Combined Sewer Overflows
Combined Sewer Overflows (CSOs), which are also called bypasses can occur in a combined sewer system. A combined sewer system consists of one sewer that collects and transfers both sanitary wastewater and storm water to the sewage treatment plant for treatment. These systems were generally installed in the turn of the 20th century (late 1800s to mid 1900s) and were the best technology of the time.
Around the 1950s, new technologies and philosophies emerged and more stringent regulations were implemented. The most significant change was to have separate sewer systems for sanitary wastewater and storm water in new developments. The sanitary wastewater was collected and sent to the sewage plants and the storm water was collected and sent to a nearby lake or river.
CSOs are the discharge of untreated storm water and sanitary wastewater runoff to nearby bodies of water. These bypass events occur during heavy rainfall and snow melt, or because of equipment failure. The CSOs are used to alleviate the overloading of the combined sewer system to prevent sewer backups in residential and commercial buildings and local streets.

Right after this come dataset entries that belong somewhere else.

According to PBEsol, SbAl2P3 (No. 156) has a lowest zone-center optical phonon frequency (negative if imaginary) of 19.02 cm-1.
According to WC, Ru2RhNi (No. 47) has a density of states N(E) averaged over approximately EF ± 0.2 eV of 1.377 states/eV per atom and an average Fermi velocity of 3.218 10⁵ m/s.
According to PBEsol, Ca2SiO4 (P21/c) (-3% uniaxial strain along [100]) has a V/N of 13.3 Å^3/atom. As measured, unstrained Ca2SiO4 (P21/c) has a volume of 12.32 Å³/atom (diffraction).
At the PBE level, Zn3GaAlO6 (No. 160) ([0001] axis strained uniaxially by +3%) shows a mh* (harmonic average over directions) of 1.171 m_e.
According to SevenNet-l3i5 (machine-learned potential), Fe2InSb (No. 187) has a V/N of 18.3 Å^3/atom.
At the r2SCAN level, Ba2CaTi3O9 (No. 164) (in the unit cell of Ba2SrTi3O9) shows an avg. NN distance rNN of 2.142 Å and a mean distance d_avg of the 12 nearest atoms from the Ca site of 2.783 Å.
At the PBE level, KGeSbBr2 (No. 187) (pressure: 1.5 GPa) shows a calculated band gap Eg of 0.00 eV.
At the r2SCAN level, CdHgC2S6 (No. 148) shows a calculated min. direct gap of 1.342 eV.
At the PBE level, ZrTiMoSi6 (P2) shows a V/N of 14.8 Å^3/atom.
According to PBE+SOC, CdZnS2 (No. 156) ([0001] axis strained uniaxially by +1%) has a calculated min. direct gap of 1.364 eV.
According to HSE06@PBE, Al3GaSb2As2 (No. 42) ((001) in-plane biaxial strain of -0.8%) has a calculated band gap Eg of 1.09 eV.
At the PBE level, Cs2PbSnI6 (P4/m) (-1% biaxial strain in the (001) plane) shows a calculated min. direct gap of 0.673 eV. In the lab, Cs2PbSnI6 (alloy, Pnma) shows a band gap of 1.35 eV (film, optical absorption onset).
At the LDA level, AlB3As4 (Imm2) (remark: doubtful: it includes the strain energy of another functional's geometry) shows an enthalpy of formation of 0.56 eV per atom.
At the r2SCAN level, hexagonal La2O3 (P-3m1) (-3% biaxial strain in the (0001) plane) (remark: without LO-TO splitting) shows an ω_max(Γ) of 448 cm-1. Measurements on unstrained La2O3 (P-3m1) find a highest zone-centre phonon of 408 cm⁻¹ (single crystal, Raman spectroscopy).
According to PET-MAD-S 1.6 (machine-learned potential), Au2In (No. 38) ((001) in-plane biaxial strain of -3%) has a strain energy Es of 8.162 meV atom⁻¹ and a ⟨σ∥⟩ (tension positive) of -2.188 GPa.
At the r2SCAN level, PtPdTe2Se2 (No. 6) (pressure: 1 GPa) shows a density of states N(E) averaged over approximately EF ± 0.2 eV of 0.384 states/eV per atom.
According to PBEsol, a sheet of HfZrS4 (+2.4% uniaxial strain along a shortest lattice vector, other dimensions held) has a lowest zone-center optical phonon frequency (negative if imaginary) of 56.87 cm-1.
According to PBE, Co3NiB2 (No. 42) has a V/N of 8.7 Å^3/atom.
At the r2SCAN level, P2MnFeO6 (No. 160) shows a magnetic moment per atom of 0.00 Bohr magnetons per atom.
At the PBEsol level, Nb3AlN4 (No. 187) shows a density of states N(E) averaged over approximately EF ± 0.2 eV of 0.049 states/eV per atom.
According to PBEsol, LiF (Fm-3m) (+0.8% uniaxial strain along [001]) has a mass per unit volume of 2.685 g/cc, an avg. NN distance rNN of 1.995 Å, a minimum first-shell distance around Li of 1.995 Å, a first-shell Li bond distance (max.) of 2.015 Å and a strain averaged over the two transverse directions of -0.205 %. As measured, unstrained LiF (cubic, Fm-3m) has a density of 2.63 g/cm³.
According to CHGNet 0.3.0 (machine-learned potential), PdCoOSe (No. 160) ([0001] axis strained uniaxially by +1.5%) has a strain energy Es of 0.129 meV atom⁻¹ and a stress along the uniaxial loading direction (positive for tension) of 0.524 GPa.
According to AM05, HfTi2NbN4 (No. 10) (pressure: 16 GPa) has a density of states N(E) averaged over approximately EF ± 0.2 eV of 0.381 states/eV per atom.
According to r2SCAN, Ba2MnO3F (No. 129) has a calculated lowest unoccupied minus highest occupied band energy on the Brillouin-zone sampling grid (can exceed the band gap, 0 if smaller than 0.1 eV) of 0.00 eV.
According to SevenNet-0 (machine-learned potential), SrTiRu6Si4 (P6/mmm) has a lowest zone-center optical phonon frequency (negative if imaginary) of -121.5 cm-1.
According to PBEsol, YSc2N3 (No. 164) ([0001] axis strained uniaxially by -2%) has a lowest zone-center optical phonon frequency (negative if imaginary) of 161.3 cm-1.
At the PBEsol level, SnC3O8 (C2) shows a V/N of 9.4 Å^3/atom.
At the GW (G₀W₀@PBEsol) level, NiAs2 (nickel diarsenide) (No. 15) shows a calculated band gap Eg of 0.47 eV. Measurements on NiAs2 (β, rammelsbergite, marcasite type, Pnnm) find a band gap of 0.05 eV (ceramic, approximate thermal gap from 400-500 K data, sintered sample, resistivity versus temperature).
According to PET-OMat-S (machine-learned potential), Ni4SiGe3 (No. 31) has an enthalpy of formation of -0.33 eV per atom.
At the PBE level, PdCu5 (No. 12) ((010) in-plane biaxial strain of +0.8%) shows a lattice constant a of 13.49 Å, a b of 2.662 Å, a unit cell dimension c of 4.513 Å, a mass per unit volume of 9.153 g/cc, an avg. NN distance rNN of 2.581 Å and a minimum first-shell distance around Pd of 2.620 Å.
At the PBEsol level, Fe3ScC (No. 221) (in the unit cell of Fe3AlC) shows a density of states N(E) averaged over approximately EF ± 0.2 eV of 1.124 states/eV per atom, a G_VRH of 158.7 GPa, an E_VRH of 404.2 GPa, a C11 of 590.8 GPa, a C12 of 150.1 GPa and a C44 of 127.1 GPa.
According to MACE-MPA-0 (machine-learned potential), NbSn2O6 (No. 164) (remark: doubtful: it relaxed to a cell whose proportions differ from the given one's by over 8%) has an enthalpy of formation of -1.90 eV per atom.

One other contributing factor to overloading the combined sewer system is the loss of sewer capacity due to extraneous flow. Extraneous flow is basically any flow that is not household sanitary waste or storm water in a combined area. As shown in the illustration above, examples are ground water leaking into the sewer pipe from cracks, discharge from basement sump pumps and discharges from roof drains connected directly to the sanitary sewer.